Abstract

Network alignment is a critical steppingstone behind a variety of multi-network mining tasks. Most of the existing methods essentially optimize a Frobenius-like distance or ranking-based loss, ignoring the underlying geometry of graph data. Optimal transport (OT), together with Wasserstein distance, has emerged to be a powerful approach accounting for the underlying geometry explicitly. Promising as it might be, the state-of-the-art OT-based alignment methods suffer from two fundamental limitations, including (1) effectiveness due to the insufficient use of topology and consistency information and (2) scalability due to the non-convex formulation and repeated computationally costly loss calculation.

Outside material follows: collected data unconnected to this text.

{"formula": "orthorhombic YHfNO2", "sg": "I212121, #24", "xc": "hybrid DFT (HSE06)", "formation energy [eV/atom]": -3.01}
{"formula": "orthorhombic Y2Rh2In", "sg": "Immm, #71", "xc": "r2SCAN+D3(BJ)", "formation energy [eV/atom]": -0.86}
{"formula": "monoclinic Sc2BiS4", "sg": "C2/m, #12", "xc": "hybrid DFT (HSE06)", "formation energy [eV/atom]": -1.51}
{"formula": "rhombohedral MgSnSbBi", "sg": "R3m, #160", "xc": "hybrid DFT (HSE06)", "remark": "doubtful: it includes the strain energy of another functional's geometry", "formation energy [eV/atom]": -0.05}
{"formula": "tetragonal ZnGa2SiAs4", "sg": "I-42m, #121", "xc": "RPA@r2SCAN", "formation energy [eV/atom]": -0.36}
{"formula": "tetragonal BeZn2HgTe4", "sg": "P-42m, #111", "xc": "DFT-PBEsol", "formation energy [eV/atom]": -0.30}
{"formula": "tetragonal Sc2NbZn", "sg": "P4/mmm, #123", "xc": "hybrid DFT (HSE06)", "formation energy [eV/atom]": -0.11}
{"formula": "ZnSnO3", "sg": "Amm2", "xc": "DFT (r2SCAN)", "formation energy [eV/atom]": -1.46}
{"formula": "Ru2IrSi3", "sg": "P4/mmm", "xc": "RPA@r2SCAN", "formation energy [eV/atom]": -0.45}
{"formula": "rhombohedral AgYSSe", "sg": "R3m, #160", "xc": "TPSS", "formation energy [eV/atom]": -1.28}
{"formula": "monoclinic SrPb2Br5Cl", "sg": "Cm, #8", "xc": "MS1", "remark": "doubtful: it includes the strain energy of another functional's geometry", "formation energy [eV/atom]": -1.45}
{"formula": "tetragonal ScPt2Zn", "sg": "P4/mmm, #123", "xc": "hybrid DFT (HSE06)", "formation energy [eV/atom]": -1.13}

Computed values

SiCl4 adsorbed on the Si-terminated TaSi2(10-12) surface by rev-vdW-DF2 (remark: this method missed its lab check) -> adsorbate binding energy (negative = attractive) -0.41 eV, ΔE_form with HCl, SiH4 and H2 gases as the energy reference -3.57 eV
{"formula": "Co₄Ni₃", "sg": "P6₃/m", "case": "neutral Ni vacancy, 28-atom host supercell", "xc": "SOGGA", "density of states N(E) averaged over approximately EF ± 0.4 eV [states/eV per atom]": 1.089, "spin polarisation in the vicinity of the Fermi level [%]": -66.02, "largest on-site spin moment [μ_B]": 1.720}
{"formula": "Ba8LaYO10", "sg": "P4", "xc": "WC", "density of states N(E) averaged over approximately EF ± 0.4 eV [states/eV per atom]": 0.203}
{"formula": "NiB4", "sg": "R-3m", "case": "Ga substituting for B (7-fold site), 1 in 52", "xc": "r2SCAN+SOC", "density of states N(E) averaged over approximately EF ± 0.4 eV [states/eV per atom]": 0.158}
{"formula": "Al₄Zr₂C₅", "sg": "R3̄m", "case": "Au-on-Al substitution (site 1 of 2), 1 of 12 replaced", "xc": "PBEsol", "density of states N(E) averaged over approximately EF ± 0.4 eV [states/eV per atom]": 0.228}
{"formula": "MoAl₅", "sg": "R3̄c", "xc": "OFR2", "density of states N(E) averaged over approximately EF ± 0.4 eV [states/eV per atom]": 0.259}
{"formula": "CaCuAl", "sg": "P31m", "case": "Ga-on-Al substitution, 1 of 9 replaced", "xc": "OFR2", "density of states N(E) averaged over approximately EF ± 0.4 eV [states/eV per atom]": 0.528}
{"formula": "YZn₂Al₂", "sg": "I4/mmm", "case": "In-on-Al substitution, 10% In doping", "xc": "r2SCAN", "density of states N(E) averaged over approximately EF ± 0.4 eV [states/eV per atom]": 0.256}
{"formula": "U₂Ir₂Sn", "sg": "P4/mbm", "case": "neutral U vacancy, 30-atom host supercell", "xc": "TASK", "density of states N(E) averaged over approximately EF ± 0.4 eV [states/eV per atom]": 1.326, "spin polarisation in the vicinity of the Fermi level [%]": 62.61, "total spin moment per cell [μ_B]": 20.23, "largest on-site spin moment [μ_B]": 2.100}
{"formula": "Co₂AgS₄", "sg": "I4₁/amd", "case": "B-on-S substitution, 1 of 16 replaced", "xc": "PBEsol", "density of states N(E) averaged over approximately EF ± 0.4 eV [states/eV per atom]": 0.475}
{"formula": "Ni3PtSi4Ge4", "sg": "I4/mmm", "xc": "r2SCAN", "density of states N(E) averaged over approximately EF ± 0.4 eV [states/eV per atom]": 0.301, "ΔE_mix vs. P4/mmm NiSiGe and P4/mmm PtSiGe [meV per atom]": 8.425}
{"formula": "Sc5ZrIn4", "sg": "P4/mmm", "case": "neutral In-on-Sc antisite (site 3 of 3), 40-atom cell", "xc": "r2SCAN", "density of states N(E) averaged over approximately EF ± 0.4 eV [states/eV per atom]": 0.760}
{"formula": "MgSc₂Au₄Al", "sg": "R3̄m", "xc": "mBEEF", "density of states N(E) averaged over approximately EF ± 0.4 eV [states/eV per atom]": 0.428}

Calculated properties

ordered Ga0.5Al0.5P (space group P3m1) by r2SCAN meta-GGA → hole mass (harmonic mean over directions) 0.325 m_e
B2NP (space group P3m1) by TPSS → hole mass (harmonic mean over directions) 0.342 m_e
Ba2TiSnO6 (space group Pmm2), at 12 GPa by revPBE (remark: doubtful) → hole mass (harmonic mean over directions) 1.095 m_e
SnGeO4 (space group Pmn21), +1% uniaxial strain along [100] by revPBE+D3 → hole mass (harmonic mean over directions) 1.550 m_e
SnPbSSe, sheet by revPBE → hole mass (harmonic mean over directions) 0.192 m_e
ordered W0.5Mo0.5Se2 (space group Pmmn), -0.5% biaxial strain in the (010) plane by PBE+D3(BJ) → hole mass (harmonic mean over directions) 0.924 m_e, energy relative to the unstrained cell 0.764 meV/atom, mean in-plane stress, positive in tension -1.154 GPa
Al4P2AsSb (space group Pmm2), at 3 GPa by PBE+D3 → hole mass (harmonic mean over directions) 0.356 m_e
Y2OTe2 (space group P-6m2) by r2SCAN meta-GGA → hole mass (harmonic mean over directions) 0.564 m_e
When V3HfO8 (P2/m) is calculated with GGA-PBEsol, the electronic DOS in a window of about ±0.4 eV centered on the Fermi energy is 0.522 states/eV per atom, the spin polarization near E_F is 96.24 % and the max. atomic spin moment m_s is 1.073 μB.
When AuK2F4 (C2/m) (P2/c starting geometry) is calculated with GGA-PBE (remark: doubtful), the length of lattice vector c is 6.660 Å and the shortest distance between gold and a neighbouring atom is 2.050 Å.
When GaIn2P2As (Imm2) is calculated with HSE06@PBE, the calculated VBM–CBM gap is 1.25 eV.
We ran GGA-PBE on BiLa2FeO6 (R-3) ([1-100] axis strained uniaxially by -1.6%) and found that its total magnetic moment per atom is 0.50 Bohr magnetons per atom.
Simulation summary

anatase (titanium dioxide) | HSE06 | theoretical largest energy gap near the Fermi level: 3.713 eV | theoretical highest occupied to lowest unoccupied eigenvalue gap: 3.713 eV; vs lab value: band gap = 3.2 eV (anatase)
Ru$_{5}$TiSi$_{4}$ [No. 123] | PBEsol | bulk elastic modulus: 267 GPa
NbZn3 [P-6m2] | r2SCAN | length of lattice vector a: 2.826 Å | unit cell dimension c: 8.931 Å | density: 7.771 g/cm³ | average nearest-neighbor distance ⟨d$_{NN}$⟩: 2.712 Å | average bond length from Nb to its 12 closest atoms: 2.842 Å
Sr$_{3}$Bi$_{2}$ (tristrontium dibismuthide) [No. 148], Sb dopant on a Bi site (SbBi), 1 out of 12 | PBEsol (remark: doubtful: the k-points may have missed a band edge, or a crossing of bands) | theoretical largest energy gap near the Fermi level: 0.453 eV
Sc$_{8}$CS$_{4}$ [No. 166], Zr dopant on a Sc site (ZrSc) (4-fold site), Zr doping level: 12.5% | HSE12s | D(E) averaged from about 0.4 eV below to about 0.4 eV above E$_{F}$: 0.438 states/eV per atom
Cu2CdSiS4 [Pmn21], Ti substituting for Cd, 1 in 4 | PBEsol | net magnetic moment of the simulation cell (spin only): 1.953 Bohr magnetons | maximum site-projected spin moment: 1.331 Bohr magnetons
Pt$_{3}$Ir [No. 221], neutral Ir-site vacancy (VIr), calculated in a cell of 32 atoms | r2SCAN | mean outward relaxation of the nearest neighbours around the defect: -0.025 Å | max. displacement of host atoms: 0.025 Å
wurtzite CdS [P63mc], Ir substituting for Cd, 1 in 18 | PBEsol | net magnetic moment of the simulation cell (spin only): 3 Bohr magnetons | maximum site-projected spin moment: 1.343 Bohr magnetons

In this paper, we propose a position-aware regularized optimal transport framework for network alignment named PARROT. To tackle the effectiveness issue, the proposed PARROT captures topology information by random walk with restart, with three carefully designed consistency regularization terms. To tackle the scalability issue, the regularized OT problem is decomposed into a series of convex subproblems and can be efficiently solved by the proposed constrained proximal point method with guaranteed convergence. Extensive experiments show that our algorithm achieves significant improvements in both effectiveness and scalability, outperforming the state-of-the-art network alignment methods and speeding up existing OT-based methods by up to 100 times.